So the new Fabia is clearly related to the wonderful Roomster van-type thing, with those swoopy headlamps framing a proud grill and BMW-ish bonnet. Its platform is shared with the forthcoming Polo, as are a bewildering range of engines, of which, as I said, I suspect the basic 1.2-litre, three-cylinder is the one to have.

Mine had the 1.4-litre diesel which was about as unrefined as diesels come these days (at least at low revs, things did get better at speed) - although it is the most frugal in the range and was gutsy enough. Hydraulic steering, instead of the electronic systems that are being used more and more these days, ensures nice amounts of feel and responsiveness. You sit up high and most comfortably, too.
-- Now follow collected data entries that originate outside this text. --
Relaxed structures from a DFT study of these cases:
- a 2-atom Pt cluster on Cu(100)
- a single Pt adatom on Cu(100)
- a 3-atom Pt cluster on Cu(100)
- a 4-atom Pt cluster on Cu(100)
- a 5-atom Pt cluster on Cu(100)
- a 6-atom Pt cluster on Cu(100)

They can include metastable forms and reference structures, such as a clean host or a free molecule. Learned potentials proposed many of the starting structures, and made any amorphous part.

A slab (Cu80Pt4), relaxed in PBEsol with the first 32 atoms held:
84
Lattice="10.08 0 0 0 10.08 0 0 0 25.623" pbc="T T F"
Cu 0 0 2.002
Cu 2.52 0 2.002
Cu 5.04 0 2.002
Cu 7.56 0 2.002
Cu 0 2.52 2.002
Cu 2.52 2.52 2.002
Cu 5.04 2.52 2.002
Cu 7.56 2.52 2.002
Cu 0 5.04 2.002
Cu 2.52 5.04 2.002
Cu 5.04 5.04 2.002
Cu 7.56 5.04 2.002
Cu 0 7.56 2.002
Cu 2.52 7.56 2.002
Cu 5.04 7.56 2.002
Cu 7.56 7.56 2.002
Cu 1.26 1.26 3.783
Cu 3.78 1.26 3.783
Cu 6.3 1.26 3.783
Cu 8.82 1.26 3.783
Cu 1.26 3.78 3.783
Cu 3.78 3.78 3.783
Cu 6.3 3.78 3.783
Cu 8.82 3.78 3.783
Cu 1.26 6.3 3.783
Cu 3.78 6.3 3.783
Cu 6.3 6.3 3.783
Cu 8.82 6.3 3.783
Cu 1.26 8.82 3.783
Cu 3.78 8.82 3.783
Cu 6.3 8.82 3.783
Cu 8.82 8.82 3.783
Cu 10.077 2.517 5.545
Cu 10.078 0.002 5.56
Cu 2.523 2.526 5.563
Cu 5.038 2.522 5.563
Cu 7.562 2.518 5.56
Cu 0.006 5.042 5.563
Cu 2.528 5.048 5.574
Cu 5.041 5.046 5.582
Cu 7.558 5.039 5.57
Cu 0.002 7.558 5.563
Cu 2.526 7.561 5.581
Cu 5.035 7.555 5.59
Cu 7.557 7.552 5.567
Cu 2.519 10.078 5.57
Cu 5.032 10.078 5.567
Cu 7.557 10.077 5.556
Cu 1.247 1.272 7.332
Cu 3.767 1.259 7.349
Cu 6.296 1.254 7.335
Cu 8.819 1.259 7.342
Cu 1.261 3.781 7.335
Cu 6.312 3.776 7.35
Cu 8.832 3.767 7.332
Cu 8.819 6.287 7.349
Cu 1.256 8.832 7.349
Cu 6.301 8.821 7.341
Cu 8.814 8.816 7.335
Cu 3.785 3.79 7.356
Cu 1.27 6.305 7.356
Cu 3.785 6.305 7.406
Cu 6.309 6.289 7.384
Cu 3.769 8.829 7.384
Cu 7.562 0.002 9.066
Cu 2.438 0.089 9.126
Cu 5.071 0.08 9.119
Cu 0.001 2.521 9.067
Cu 2.516 2.535 9.077
Cu 5.04 2.492 9.075
Cu 7.559 2.49 9.073
Cu 5.069 4.91 9.141
Cu 0.016 5.036 9.077
Cu 2.47 4.99 9.131
Cu 7.649 4.958 9.126
Cu 2.39 7.589 9.141
Cu 5.114 7.634 9.094
Cu 7.64 7.591 9.119
Cu 10.052 7.56 9.074
Cu 10.049 10.079 9.073
Pt 3.756 6.276 10.761
Pt 6.411 6.276 10.762
Pt 3.756 8.931 10.762
Pt 5.11 7.631 12.485

A slab (Cu80Pt5), relaxed in r2SCAN+rVV10 with the first 32 atoms held:
85
Lattice="10.0709 0 0 0 10.0709 0 0 0 25.6" pbc="T T F"
Cu 0 0 2
Cu 2.518 0 2
Cu 5.035 0 2
Cu 7.553 0 2
Cu 0 2.518 2
Cu 2.518 2.518 2
Cu 5.035 2.518 2
Cu 7.553 2.518 2
Cu 0 5.035 2
Cu 2.518 5.035 2
Cu 5.035 5.035 2
Cu 7.553 5.035 2
Cu 0 7.553 2
Cu 2.518 7.553 2
Cu 5.035 7.553 2
Cu 7.553 7.553 2
Cu 1.259 1.259 3.78
Cu 3.777 1.259 3.78
Cu 6.294 1.259 3.78
Cu 8.812 1.259 3.78
Cu 1.259 3.777 3.78
Cu 3.777 3.777 3.78
Cu 6.294 3.777 3.78
Cu 8.812 3.777 3.78
Cu 1.259 6.294 3.78
Cu 3.777 6.294 3.78
Cu 6.294 6.294 3.78
Cu 8.812 6.294 3.78
Cu 1.259 8.812 3.78
Cu 3.777 8.812 3.78
Cu 6.294 8.812 3.78
Cu 8.812 8.812 3.78
Cu 0.001 7.554 5.546
Cu 0.002 0.005 5.564
Cu 2.521 0.003 5.574
Cu 5.037 0.002 5.571
Cu 7.548 0.004 5.566
Cu 0.002 2.521 5.571
Cu 2.52 2.52 5.571
Cu 5.034 2.517 5.569
Cu 7.545 2.517 5.57
Cu 0.003 5.033 5.553
Cu 2.522 5.03 5.566
Cu 5.035 5.027 5.57
Cu 7.546 5.028 5.559
Cu 2.523 7.555 5.564
Cu 5.038 7.555 5.571
Cu 7.55 7.556 5.553
Cu 3.777 1.26 7.347
Cu 8.807 3.769 7.343
Cu 1.273 6.297 7.322

N 7.804 8.477 10.226
Al 9.731 8.491 10.222
Al 2.204 10.24 10.212
Al 7.231 10.226 10.2
N 0.293 10.286 10.198
N 5.296 10.278 10.248
N 2.62 2.989 10.261
Ti 7.866 2.106 11.829
Al 7.925 7.515 11.848
N 2.331 11.171 11.84
N 7.308 11.174 11.848
Al 2.848 2.076 11.869
N 9.801 2.094 11.887
N 7.487 5.744 11.867
Al 0.372 5.767 11.862
N 2.316 5.763 11.875
Mg 5.35 5.788 11.869
Al 2.886 7.552 11.889
N 9.841 7.56 11.859
N 4.77 7.689 11.887
Al 0.416 11.165 11.875
Al 5.364 11.157 11.916
N 4.785 2.007 11.968
N 9.753 10.212 13.303
N 2.322 3.032 13.415
Ti 5.332 3.032 13.448
N 7.305 3.053 13.45
Al 2.853 4.845 13.418
N 9.832 4.844 13.439
Al 7.949 4.868 13.396
Al 0.426 8.482 13.383
N 2.31 8.472 13.438
Al 5.366 8.471 13.406
N 7.295 8.477 13.393
Al 2.912 10.29 13.427
N 4.842 10.264 13.445
Al 7.925 10.278 13.414
Al 0.426 3.045 13.469
N 4.738 4.8 13.561
N 2.425 11.256 14.881
Al 2.876 2.104 14.999
Al 7.921 2.122 15.046
N 9.759 2.253 15.008
Al 0.425 5.726 15.017
N 2.311 5.731 14.997
Al 5.354 5.741 15.043
N 7.295 5.7 15.008
Al 2.892 7.544 14.993
N 4.84 7.552 14.974
Ti 7.849 7.551 14.989
N 9.761 7.552 14.982
Mg 0.413 11.193 14.989
Al 5.391 11.172 14.994
N 7.33 11.199 14.978
N 4.839 2.105 15.066
N 2.264 8.318 16.534
Al 7.92 10.286 16.544
Al 0.41 3.049 16.564
N 2.317 3.041 16.564
N 7.295 3.035 16.59
Al 5.399 3.07 16.591
Al 2.894 4.848 16.584
N 4.806 4.836 16.586
Al 7.91 4.828 16.605
N 9.799 4.862 16.587
Al 5.36 8.42 16.572
Al 0.421 8.45 16.616
N 7.306 8.463 16.595
Mg 2.83 10.262 16.554
N 4.943 10.251 16.566
N 9.772 10.213 16.696
N 4.771 7.49 18.03
N 9.797 2.135 18.141
N 4.796 2.193 18.149
Al 5.374 5.749 18.148
N 7.297 5.739 18.144
Al 2.887 7.541 18.11
Al 0.439 11.216 18.133
Ti 5.318 11.223 18.133
N 7.305 11.24 18.108
Al 2.857 2.156 18.152
Al 7.914 2.179 18.15
Al 0.425 5.733 18.167
N 2.311 5.712 18.16
Al 7.923 7.518 18.153
N 9.796 7.521 18.156
N 2.303 11.292 18.237
N 2.3 8.538 19.597
Al 0.427 3.046 19.705
N 2.321 3.032 19.721
N 7.296 3.034 19.715
Al 5.384 3.073 19.746
Al 2.903 4.844 19.741
Al 7.891 4.848 19.718
N 9.78 4.828 19.711
N 4.819 4.854 19.708
Al 0.44 8.437 19.707
Mg 5.321 8.42 19.726
N 7.44 8.466 19.715
Al 2.851 10.304 19.709
Ti 7.895 10.274 19.698
N 9.809 10.307 19.744
N 4.786 10.406 19.73
N 2.258 5.619 21.285
Al 0.422 5.724 21.296
Al 5.395 5.747 21.314
N 7.327 5.723 21.286
Mg 2.895 7.549 21.321
Al 7.918 7.507 21.297
N 9.822 7.55 21.293
Al 0.44 11.234 21.299
N 2.322 11.208 21.318
Al 5.345 11.239 21.3
N 7.282 11.261 21.265
Al 2.903 13.025 21.284
N 4.806 13.012 21.281
N 9.802 13.018 21.272
Al 7.916 13.079 21.28
N 4.918 7.501 21.42
N 4.802 4.749 22.747
N 2.327 3.018 22.836
Al 5.37 3.045 22.82
N 7.313 3.021 22.835
Al 0.434 3.073 22.794
Al 2.915 4.825 22.821
Al 7.86 4.822 22.846
N 9.77 4.811 22.841
Al 0.412 8.488 22.844
Al 2.924 10.275 22.848
N 4.907 10.308 22.85
N 9.737 10.299 22.8
Al 5.369 8.471 22.862
N 7.392 8.459 22.854
Ti 7.806 10.276 22.867
N 2.273 8.59 22.954

The alloy with the wall at one place (Al100Mg10N120Ti10), relaxed in r2SCAN+rVV10:
240
Lattice="9.98 0 0 0 10.8925 0 -0.0108 2.76 23.6633" pbc="T T T"
N 2.683 3.006 0.772
Mg 4.791 3.04 0.802
N 7.789 3.005 0.833
Al 9.735 3.035 0.788
N 0.263 4.8 0.815
Al 2.218 4.8 0.836
Al 9.759 8.425 0.832
N 2.846 8.471 0.801
Al 4.739 8.462 0.845
N 0.326 10.214 0.773
Al 2.291 10.23 0.794
N 5.315 10.243 0.832
Al 7.207 10.247 0.798
Al 7.228 4.796 0.884
N 5.377 4.945 0.86
N 7.801 8.465 0.886
N 0.374 7.466 2.248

Would you choose a Fabia from a line-up that included the Polo (the head boy of super-minis, but costly); the redoubtable Toyota Yaris; the impressive Vauxhall Corsa (also more expensive); the good old Fiesta; the cheap-but-suspiciously-so Fiat Punto; and the bargain Suzuki Swift? I might very well (although I'd take another look at the Swift), but one thing is for sure: the name isn't going to put anyone off these days. And that's no joke. s

It's a classic: Skoda Estelle

Can 1.4 million people all be wrong? Well, if they are the 1.4 million who bought Skoda Estelles they can. The car that bore the brunt of the Skoda jokes was launched in 1977 ,supposedly as a response to criticism of its predecessor, the S100, which was rudimentary and downright dangerous. Unfortunately, the Estelle shared these traits, along with the S100's rear-engined layout. This gave the car tricky handling characteristics which often saw the rear overtaking the front on roundabouts and slippery bends under the control of lead-footed drivers not used to having so much weight hanging behind the rear wheels. Skoda attempted to address the Estelle's pendulous handling in 1979 by giving the car wider wheels. This hardly helped and, perhaps unsurprisingly given their lemming-like tendencies and appalling build quality, very few Estelles survive, making them, by dint of their scarcity alone, kind of classic, I suppose. Quite amazing, really, to consider that they made almost as many Estelles as MkI Fabias.